From the first day we marched into Professor Jon Hanson’s Torts class, it was clear that the course would not follow the traditional 1L torts syllabus. Professor Hanson, who is the Alfred Smart Professor of Law and Director of the Project on Law and the Mind Sciences, is well-known for his unusual course structure and material. He was charged with teaching us Torts last semester, but what we learned transcended the bounds of the traditional 1L curriculum. Professor Hanson teaches what he calls “situationist torts,” an approach to the law based in ideas from the mind sciences. He frames legal issues in terms of the “situation” and “disposition” of the actors involved, and demonstrates how legal institutions overemphasize the role of people’s dispositions (their freely made choices) when understanding and responding to problems. It is through this frame that he took us on an in-depth exploration of the evolution of tort law, from verses in the Torah to the present.
The class departed from many 1L pedagogical conventions. We read fewer cases, and for those we did study, we delved into the social and historical context. During a few class meetings we even engaged in imaginative reconstructions of the facts to help bring our presuppositions to light. There were no traditional cold calls. In the classroom, we focused on tort doctrine less than our peers— Professor Hanson provided us with videos and outlines so that we could efficiently learn the doctrine at home. For the final stage in our tour of the history of torts, we explored what Professor Hanson calls “Frontier Torts,” which are wrongs for which there currently exists no remedy in the civil legal system, but that could be on the edge of the expansion of liability. We spent weeks working in large groups on a final project applying situationist and dispositionist viewpoints to real-world problems. Most of us would agree that Frontier Torts week, which included presentations by our classmates and attorneys who are fighting on the frontiers of tort law, was the most memorable week of the semester. Even our final mandated that we apply our understanding of tort law to work towards fixing one of the largest problems facing America today.

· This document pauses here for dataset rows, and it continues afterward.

Relaxed structures: Pnma Ca2SiO4(100) on P63mc ZnO(10-10)

1 cell of Ca2SiO4(100) on 2 of ZnO(10-10), with [001] along [0001]; the film is strained by +2.5% and −4.2% in the plane and +1.0% along its normal. The learned potential PET-MAD placed the film on the substrate, for up to three pairs of terminations. DFT then relaxed up to 6 Å on each side of the interface, with the rest of the substrate held and the rest of the film rigid, and the same atoms of each slab alone.

The interface (16 Ca, 64 O, 8 Si and 32 Zn atoms), relaxed in r2SCAN+rVV10:
120
Lattice="0 5.2019 0 -6.4641 0 0 0 0 57.6" pbc="T T F"
O -4.851 3.217 7.156
O -1.619 3.217 7.156
Zn -4.855 5.027 7.48
Zn -1.623 5.027 7.48
Zn -3.235 2.608 7.958
Zn -0.003 2.608 7.958
O -3.239 0.644 8.085
O -0.007 0.644 8.085
O -3.233 3.235 9.914
O -0.001 3.235 9.914
Zn -3.233 5.194 9.987
Zn -0.002 5.194 9.987
Zn -4.849 2.624 10.832
Zn -1.617 2.624 10.832
O -4.849 0.644 10.864
O -1.617 0.644 10.864
Zn -4.848 0.002 12.718
Zn -1.616 0.002 12.718
O -4.848 3.228 12.718
O -1.616 3.228 12.718
O -3.232 0.627 13.651
O 0 0.627 13.651
Zn -3.232 2.603 13.651
Zn 0 2.603 13.651
Zn -3.232 0.002 15.517
Zn 0 0.002 15.517
O -3.232 3.228 15.517
O 0 3.228 15.517
O -4.848 0.627 16.45
O -1.616 0.627 16.45
Zn -4.848 2.603 16.45
Zn -1.616 2.603 16.45
Zn -4.848 0.002 18.316
Zn -1.616 0.002 18.316
O -4.848 3.228 18.316
O -1.616 3.228 18.316
O -3.232 0.627 19.249
O 0 0.627 19.249
Zn -3.232 2.603 19.249
Zn 0 2.603 19.249
Zn -3.232 0.002 21.115
Zn 0 0.002 21.115
O -3.232 3.228 21.115
O 0 3.228 21.115
O -4.848 0.627 22.048
O -1.616 0.627 22.048
Zn -4.848 2.603 22.048
Zn -1.616 2.603 22.048
O -4.85 3.212 23.931
O -1.61 3.212 23.931
Zn -4.788 5.184 23.891
Zn -1.672 5.184 23.891
O -6.462 0.665 24.663
Zn -3.23 2.547 24.841
O -3.23 0.574 24.909
Zn -6.462 2.625 24.9
Zn -6.46 5.194 26.421
O -3.228 3.136 26.702
O -6.46 3.178 26.849
Zn -3.228 5.111 26.848
O -4.953 0.482 27.579
O -1.503 0.482 27.579
Zn -4.756 2.386 27.654
Zn -1.7 2.386 27.654
Ca -6.46 4.477 28.995
O -4.58 3.166 29.507
O -1.874 3.165 29.507
Si -3.227 3.809 30.239
O -3.226 0.204 30.414
O -6.459 0.069 30.993
Ca -4.818 1.572 31.347
Ca -1.634 1.573 31.349
O -3.226 3.106 31.738
O -6.458 2.943 32.426
Si -6.458 4.568 32.492
O -5.157 0.06 33.209
O -1.294 0.061 33.21
Ca -3.226 4.192 33.814
Ca -6.453 1.615 34.502
O -4.516 2.667 35.167
O -1.929 2.68 35.172
O -3.237 0.347 35.919
Si -3.224 1.975 35.909
O -0.001 0.569 36.544
Ca -4.841 4.199 36.987
Ca -1.608 4.198 36.986
O -3.221 2.629 37.431
Si -6.46 1.222 38.065
O -6.447 2.85 38.055
O -5.166 0.53 38.804
O -1.29 0.516 38.803
Ca -3.23 1.581 39.473
Ca -6.46 4.182 40.144
O -4.521 3.119 40.813
O -1.934 3.132 40.813
O -3.217 0.251 41.563
Si -3.227 3.825 41.553
O -6.454 0.03 42.185
Ca -4.842 1.6 42.632
Ca -1.61 1.601 42.631
O -3.233 3.171 43.074
O -0.005 2.949 43.697
Si -6.457 4.577 43.707
O -5.162 0.081 44.443
O -1.285 0.067 44.449
Ca -3.222 4.217 45.115
Ca -6.457 1.594 45.799
O -4.518 2.661 46.417
O -1.93 2.661 46.42
Si -3.225 1.966 47.139
O -3.226 0.345 47.209
O -6.458 0.495 47.805
Ca -4.881 4.167 48.252
Ca -1.568 4.165 48.253
O -3.227 2.658 48.662
O -6.457 2.785 49.195
Si -6.458 1.178 49.325
O -5.104 0.552 50.024
O -1.347 0.554 50.025
Ca -3.225 1.503 50.454

The strained slab of Pnma Ca2SiO4(100) alone (16 Ca, 32 O and 8 Si atoms), relaxed in r2SCAN+rVV10:
56
Lattice="0 5.2019 0 -6.4641 0 0 0 0 34.56" pbc="T T F"
Ca -6.456 4.098 6.643
O -4.577 3.157 7.06
O -1.87 3.157 7.061
Si -3.224 3.779 7.764
O -3.223 0.187 7.892
O -6.456 0.06 8.422
Ca -4.799 1.565 8.831
Ca -1.648 1.565 8.832
O -3.224 3.092 9.283
O -6.455 2.944 9.871
Si -6.456 4.567 9.946
O -5.16 0.06 10.663
O -1.287 0.061 10.665
Ca -3.223 4.197 11.295
Ca -6.452 1.615 11.974
O -4.514 2.667 12.638
O -1.927 2.68 12.644
O -3.235 0.347 13.391
Si -3.222 1.975 13.38
O -6.463 0.568 14.015
Ca -4.839 4.199 14.458
Ca -1.606 4.197 14.458
O -3.219 2.629 14.902
Si -6.459 1.222 15.536
O -6.445 2.85 15.527
O -5.165 0.53 16.275
O -1.288 0.516 16.274
Ca -3.228 1.581 16.944
Ca -6.459 4.181 17.616
O -4.519 3.119 18.285
O -1.932 3.132 18.284
O -3.215 0.251 19.034
Si -3.225 3.825 19.024
O -6.452 0.029 19.657
Ca -4.84 1.6 20.104
Ca -1.609 1.6 20.102
O -3.231 3.171 20.545
O -0.003 2.949 21.168
Si -6.456 4.577 21.178
O -5.16 0.081 21.914
O -1.284 0.067 21.921
Ca -3.22 4.217 22.587
Ca -6.455 1.594 23.27
O -4.516 2.661 23.889
O -1.929 2.661 23.892
Si -3.223 1.966 24.61
O -3.224 0.345 24.68
O -6.457 0.494 25.276
Ca -4.88 4.166 25.723
Ca -1.566 4.164 25.725
O -3.226 2.658 26.133
O -6.455 2.785 26.666
Si -6.456 1.177 26.796
O -5.102 0.551 27.495
O -1.346 0.554 27.496
Ca -3.224 1.502 27.925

Not everyone agrees with Professor Hanson’s ideas. Not everyone needs to. But we believe that generations of his students will remember his approach to understanding the law. Making whatever argument we can get away with to advance our side and presenting that argument as strongly as possible are important skills we learn throughout law school and will continue to develop throughout our legal careers. However, we believe that in the current 1L curriculum there is insufficient focus on the implications and motivations of the arguments we make and evaluate. Professor Hanson is one of the few 1L instructors to focus squarely and consistently on filling this educational gap. When the details of the cases and doctrine we’ve had to learn in most of our 1L classes have faded, his ideas will remain. They are applicable across subjects, and heighten our analytical abilities. We gained a framework for thinking about the law. We learned how to approach problems from a particular point of view. We learned how to recognize a pervasive type of bias.
We believe that Professor Hanson’s approach should play a greater role in the 1L curriculum and the legal profession. Essentially, it is the liberal arts educational ideal realized in the law school classroom. It taught us a mode of inquiry that is broadly applicable across situations. We then used that mode of inquiry to look at torts cases and understand why particular decisions may have been made, and to consider real, pressing societal issues and our approach to solving them. Our section may not be the best at telling you about the details of trespass to chattel, but we can pick out motivated reasoning and we can think creatively about how we, as future lawyers, can expand the frontiers of tort law to protect those who have been harmed in ways that are not yet recognized. What Professor Hanson left us with is a sense that we can do something about the problems that are encapsulated in (or omitted from) the law. Knowing how to clarify our thinking and address those problems by considering situational factors and challenging traditional assumptions seems more important than being able to regurgitate the Restatement (Second) of Torts.
Ohio attorney James D. Dennis, a guest speaker in our class and the winner of the 2013 Frontier Torts Award for his work to find civil remedies for workplace sexual harassment, wrote to our class about Professor Hanson:
“His teaching methods not only hone your abilities to think effectively like the excellent members of the bar and bench which you all are going to be, but also energize you to want to do it.” We couldn’t agree more. We would like to see more 1L classes that veer away from the traditional doctrine in favor of a more holistic and real-world pedagogical approach to each area of the law.